The club goes against everything that has helped Germany become a footballing mecca for fans across the globe, who often travel to Bundesliga matches to be a part of some of the best atmosphere’s, at some great grounds, but for low prices. While in England, for example, you can pay thousands on a Premier League season ticket, a season ticket at Bayern costs a measly £104!

While fans often feel they are treated as customers, in Germany, fans are treated as just that – fans. With cheaper tickets, safe standing and beer on the terraces, the country has gained many plaudits, but RB’s emergence has threatened to curtail all the good work done.

The Red Bull marketing campaign is bad enough, but it is the corporate feel that has created the majority of ill-feeling in Germany. Much like their strict rules against naming rights, the DFB have strong laws to deter foreign investment from taking over clubs in ways similar to Man City and Chelsea.

This is a rule in place to keep German football sustainable, and is known as the “50+1” rule – a rule which means the club, and its shareholders, own a majority of voting rights within the club. Borussia Dortmund, for example, have nearly 200,000 members who all vote on big decisions at the club, from kit manufacturers to ticket prices.
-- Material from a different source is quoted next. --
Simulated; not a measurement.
{"series": "Quadrupole couplings: oxygen vacancies in amorphous In–Ga–Zn oxides with In:Ga = 1:2", "what_changes": "Zn's share of the cations, and the rate of cooling where the members' names differ in it", "about": "These values are gathered from the members' own records, and the series may have further members that aren't given here. A pair of members is compared in the methods that have both. The methods disagree on it if two put it in opposite orders, each by more than any stated margin, and it's otherwise too close to tell if one is within that margin. Signs are counted likewise. A percentage is null where the mean size is within the margin. Agreement between methods doesn't show that they're right.", "quantities": [{"quantity": "the mean over a film of the size of ¹¹⁵In's C_Q at a metal with a share of the trapped electrons at charge 0, in MHz", "methods_and_checks": ["Plane-wave PAW DFT in VASP 6.6.1, with the potentials In_d, Ga_d_GW, Zn, O and H, at 450 eV, in a periodic amorphous cell of about 72 metal atoms, made self-consistent at the one k-point (¼, ¼, ¼). Each run begins with a rough one in PBEsol, which in a charged cell gives a BRMIX warning, as it starts from neutral atoms. Every run is a single point at a structure that r²SCAN relaxed in our DFT code, in a cell that a learned potential had quenched. A defect's structure is a minimum from a search about one site. It needn't be the lowest there, nor its charge the stable one. The cell has one defect for about 100 O, and a uniform background cancels any charge. Its O are matched to the perfect film's by the least movement, which also names any vacant site, and a distance from the defect is from the nearest of that site and its H. r²SCAN and LAK are meta-GGAs, and HSE06 is a screened hybrid. A quadrupole coupling, as NMR sees it, is C_Q = eQV_zz/h, where V_zz is the largest principal value in size of the electric field gradient at the nucleus, with the atoms at rest and no spin. η is that tensor's asymmetry, from 0 to 1, and near 1 the sign of C_Q means little. Q is 2.85783 for ²H, −25.58 for ¹⁷O, 772 for ¹¹⁵In, 107 for ⁷¹Ga and 122 for ⁶⁷Zn, in mb (Pyykkö, Mol. Phys. 116, 1328, 2018), the last good to 8%. The cores are frozen, so their polarisation is left out. The atoms described are any H, any hydroxyl's O, the nearest metal to any H on metal and, where electrons are trapped, the nearby metal or pair of metals whose spheres gain most s electrons in r²SCAN. Beside an H, those must also match the metals that hold the electrons in our DFT code. In a few per cent of traps, the second metal so chosen holds little of them. If that leaves no O or no metal, the most changed one is added, which is that within 4 Å whose 1s level the defect moves most, up or down. In, Ga and Zn count as bonded to O within 2.65, 2.35 and 2.5 Å, and to H within 2.45, 2.2 and 2.25, and H to O within 1.3. Against PySCF's r²SCAN with all electrons in 11 small molecules, the gradients at In, Ga and Zn were on average 10 to 12% too small with the usual potentials, and 2 to 4% with semicore ones, which free the next s and p shells. With either they were about 4% too small at O, and 3% too large at H. In four cells of amorphous InGaZnO₄, semicore potentials raised In's by 10%, Ga's by 9% and Zn's by 4%. No value here is corrected for that. In five defects' cells with the usual potentials, a cutoff of 600 eV or four k-points moved an element's in r²SCAN by under 1% on average. No larger cell was tried, and no second code has repeated a film. Against seven measured couplings of Zn, Ga and O in crystalline oxides and hydroxides, r²SCAN's median miss was 20%, which misses our bar of 15%, LAK's 20% and HSE06's 18%. r²SCAN's were 20 to 26% too small at three Ga, 43% at the one Zn, and up to 17% too large at three O. With semicore potentials, which we tried afterwards, its median miss was 18%. We found none at In or H, or in a film. Sites with no such form, which can be most of them, give no value. Two sites that lead to one form count once, and a quantity is over those that have it in all its methods. The methods share their atoms, so they can agree on a difference that is only the sample's scatter."], "members": [{"member": "In:Ga:Zn = 1:2:0, cooled at 10 K/ps", "note": "Over 8 values, with a standard error of about 45. In 1, the form leaves a lasting rearrangement of the film. In 1, the form was replaced as its site's lowest by a wider search.", "r²SCAN": 325.0, "LAK": 329.0, "HSE06": 345.0}, {"member": "In:Ga:Zn = 1:2:1, cooled at 10 K/ps", "note": "Over 11 values, with a standard error of about 24. In 4, the form leaves a lasting rearrangement of the film.", "r²SCAN": 288.0, "LAK": 295.0, "HSE06": 307.0}], "agreement": {"margin": 64.0, "all methods": {"on_each_member's_sign": {"agree": 2, "disagree": 0}, "on_each_pair's_order": {"agree": 0, "disagree": 0, "too_close_to_tell": 1}}, "LAK against r²SCAN": {"on_each_member's_sign": {"agree": 2, "disagree": 0}, "on_each_pair's_order": {"agree": 0, "disagree": 0, "too_close_to_tell": 1}, "mean_difference": 5.5, "mean_absolute_difference_as_percent_of_the_mean_size": 1.8, "mean_absolute_difference_in_changes_between_members_as_percent_of_their_mean_size": null}, "HSE06 against r²SCAN": {"on_each_member's_sign": {"agree": 2, "disagree": 0}, "on_each_pair's_order": {"agree": 0, "disagree": 0, "too_close_to_tell": 1}, "mean_difference": 19.5, "mean_absolute_difference_as_percent_of_the_mean_size": 6.4, "mean_absolute_difference_in_changes_between_members_as_percent_of_their_mean_size": null}}}, {"quantity": "the mean over a film of the size of ¹⁷O's C_Q at the most changed O within 4 Å at charge +2, in MHz", "methods_and_checks": ["Plane-wave PAW DFT in VASP 6.6.1, with the potentials In_d, Ga_d_GW, Zn, O and H, at 450 eV, in a periodic amorphous cell of about 72 metal atoms, made self-consistent at the one k-point (¼, ¼, ¼). Each run begins with a rough one in PBEsol, which in a charged cell gives a BRMIX warning, as it starts from neutral atoms. Every run is a single point at a structure that r²SCAN relaxed in our DFT code, in a cell that a learned potential had quenched. A defect's structure is a minimum from a search about one site. It needn't be the lowest there, nor its charge the stable one. The cell has one defect for about 100 O, and a uniform background cancels any charge. Its O are matched to the perfect film's by the least movement, which also names any vacant site, and a distance from the defect is from the nearest of that site and its H. r²SCAN and LAK are meta-GGAs, and HSE06 is a screened hybrid. A quadrupole coupling, as NMR sees it, is C_Q = eQV_zz/h, where V_zz is the largest principal value in size of the electric field gradient at the nucleus, with the atoms at rest and no spin. η is that tensor's asymmetry, from 0 to 1, and near 1 the sign of C_Q means little. Q is 2.85783 for ²H, −25.58 for ¹⁷O, 772 for ¹¹⁵In, 107 for ⁷¹Ga and 122 for ⁶⁷Zn, in mb (Pyykkö, Mol. Phys. 116, 1328, 2018), the last good to 8%. The cores are frozen, so their polarisation is left out. The atoms described are any H, any hydroxyl's O, the nearest metal to any H on metal and, where electrons are trapped, the nearby metal or pair of metals whose spheres gain most s electrons in r²SCAN. Beside an H, those must also match the metals that hold the electrons in our DFT code. In a few per cent of traps, the second metal so chosen holds little of them. If that leaves no O or no metal, the most changed one is added, which is that within 4 Å whose 1s level the defect moves most, up or down. In, Ga and Zn count as bonded to O within 2.65, 2.35 and 2.5 Å, and to H within 2.45, 2.2 and 2.25, and H to O within 1.3. Against PySCF's r²SCAN with all electrons in 11 small molecules, the gradients at In, Ga and Zn were on average 10 to 12% too small with the usual potentials, and 2 to 4% with semicore ones, which free the next s and p shells. With either they were about 4% too small at O, and 3% too large at H. In four cells of amorphous InGaZnO₄, semicore potentials raised In's by 10%, Ga's by 9% and Zn's by 4%. No value here is corrected for that. In five defects' cells with the usual potentials, a cutoff of 600 eV or four k-points moved an element's in r²SCAN by under 1% on average. No larger cell was tried, and no second code has repeated a film. Against seven measured couplings of Zn, Ga and O in crystalline oxides and hydroxides, r²SCAN's median miss was 20%, which misses our bar of 15%, LAK's 20% and HSE06's 18%. r²SCAN's were 20 to 26% too small at three Ga, 43% at the one Zn, and up to 17% too large at three O. With semicore potentials, which we tried afterwards, its median miss was 18%. We found none at In or H, or in a film. Sites with no such form, which can be most of them, give no value. Two sites that lead to one form count once, and a quantity is over those that have it in all its methods. The methods share their atoms, so they can agree on a difference that is only the sample's scatter."], "members": [{"member": "In:Ga:Zn = 1:2:0, cooled at 10 K/ps", "note": "Over 8 values, with a standard error of about 0.80. In 4, the form leaves a lasting rearrangement of the film.", "r²SCAN": 4.38, "LAK": 4.15, "HSE06": 4.53}, {"member": "In:Ga:Zn = 1:2:1, cooled at 10 K/ps", "note": "Over 16 values, with a standard error of about 0.34. In 7, the form leaves a lasting rearrangement of the film.", "r²SCAN": 4.08, "LAK": 3.87, "HSE06": 4.23}], "agreement": {"margin": 1.14, "all methods": {"on_each_member's_sign": {"agree": 2, "disagree": 0}, "on_each_pair's_order": {"agree": 0, "disagree": 0, "too_close_to_tell": 1}}, "LAK against r²SCAN": {"on_each_member's_sign": {"agree": 2, "disagree": 0}, "on_each_pair's_order": {"agree": 0, "disagree": 0, "too_close_to_tell": 1}, "mean_difference": -0.22, "mean_absolute_difference_as_percent_of_the_mean_size": 5.2, "mean_absolute_difference_in_changes_between_members_as_percent_of_their_mean_size": null}, "HSE06 against r²SCAN": {"on_each_member's_sign": {"agree": 2, "disagree": 0}, "on_each_pair's_order": {"agree": 0, "disagree": 0, "too_close_to_tell": 1}, "mean_difference": 0.15, "mean_absolute_difference_as_percent_of_the_mean_size": 3.5, "mean_absolute_difference_in_changes_between_members_as_percent_of_their_mean_size": null}}}, {"quantity": "the mean over a film of the size of ¹⁷O's C_Q at the most changed O within 4 Å at charge 0, in MHz", "methods_and_checks": ["Plane-wave PAW DFT in VASP 6.6.1, with the potentials In_d, Ga_d_GW,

This idea of fan ownership is incredibly popular, and a major part of football in Germany and why some love it so much – but Leipzig have allegedly gone against the 50+1 rule to make more money, and grow the club as a brand and as a business – with football somewhat as an after thought. Membership at Dortmund costs a fan £50 – at RB, it can cost £1000.

As a result, Leipzig only have 17 members who have paid and make the decisions that matter – and the majority of those are associates or employees of Red Bull, and would otherwise have no reason to care for the welfare or well-being of this up and coming club.

The way Leipzig, as a club, are run, is what makes them so incredibly hated. At a recent game between third placed Dortmund and Leipzig, controversy and violence ruled supreme. Fans of Dortmund threw bottles, stones and displayed banners to highlight their disgust towards the club they were playing.

Dortmund’s famous ‘Yellow Wall’ displaying their disgust for RB Leipzig (Picutre: Action Images via Reuters)

Some of the more family friendly things unfurled at Signal Iduna Park last month were “Slaughter the bulls” and “Red Bull, enemy of football”, but this is nothing new to fans of RB. All season, Berliner Kurier, a tabloid paper in Germany, have refused to call the club by its real name, and label them simply as Dosenverkauf (Can-sellers) in their reports. Similarly, in the first round of the Pokal Cup this season, Dynamo Dresden fans threw a severed bull’s head onto the pitch.

Since their formation, many boycotts and displays such as the one at Dortmund, in the media and at Dresden have hampered RB. Fans of the club say others are hypocrites, and also say Leipzig should be heralded as a club with a good philosphy for the way football should be played, and for having a good, young team with the likes of Werner and Oliver Burke.

However, for the majority of football supporters, that is not good enough, and for as long as they continue to exploit the game, and fans, they will remain Germany’s most hated club.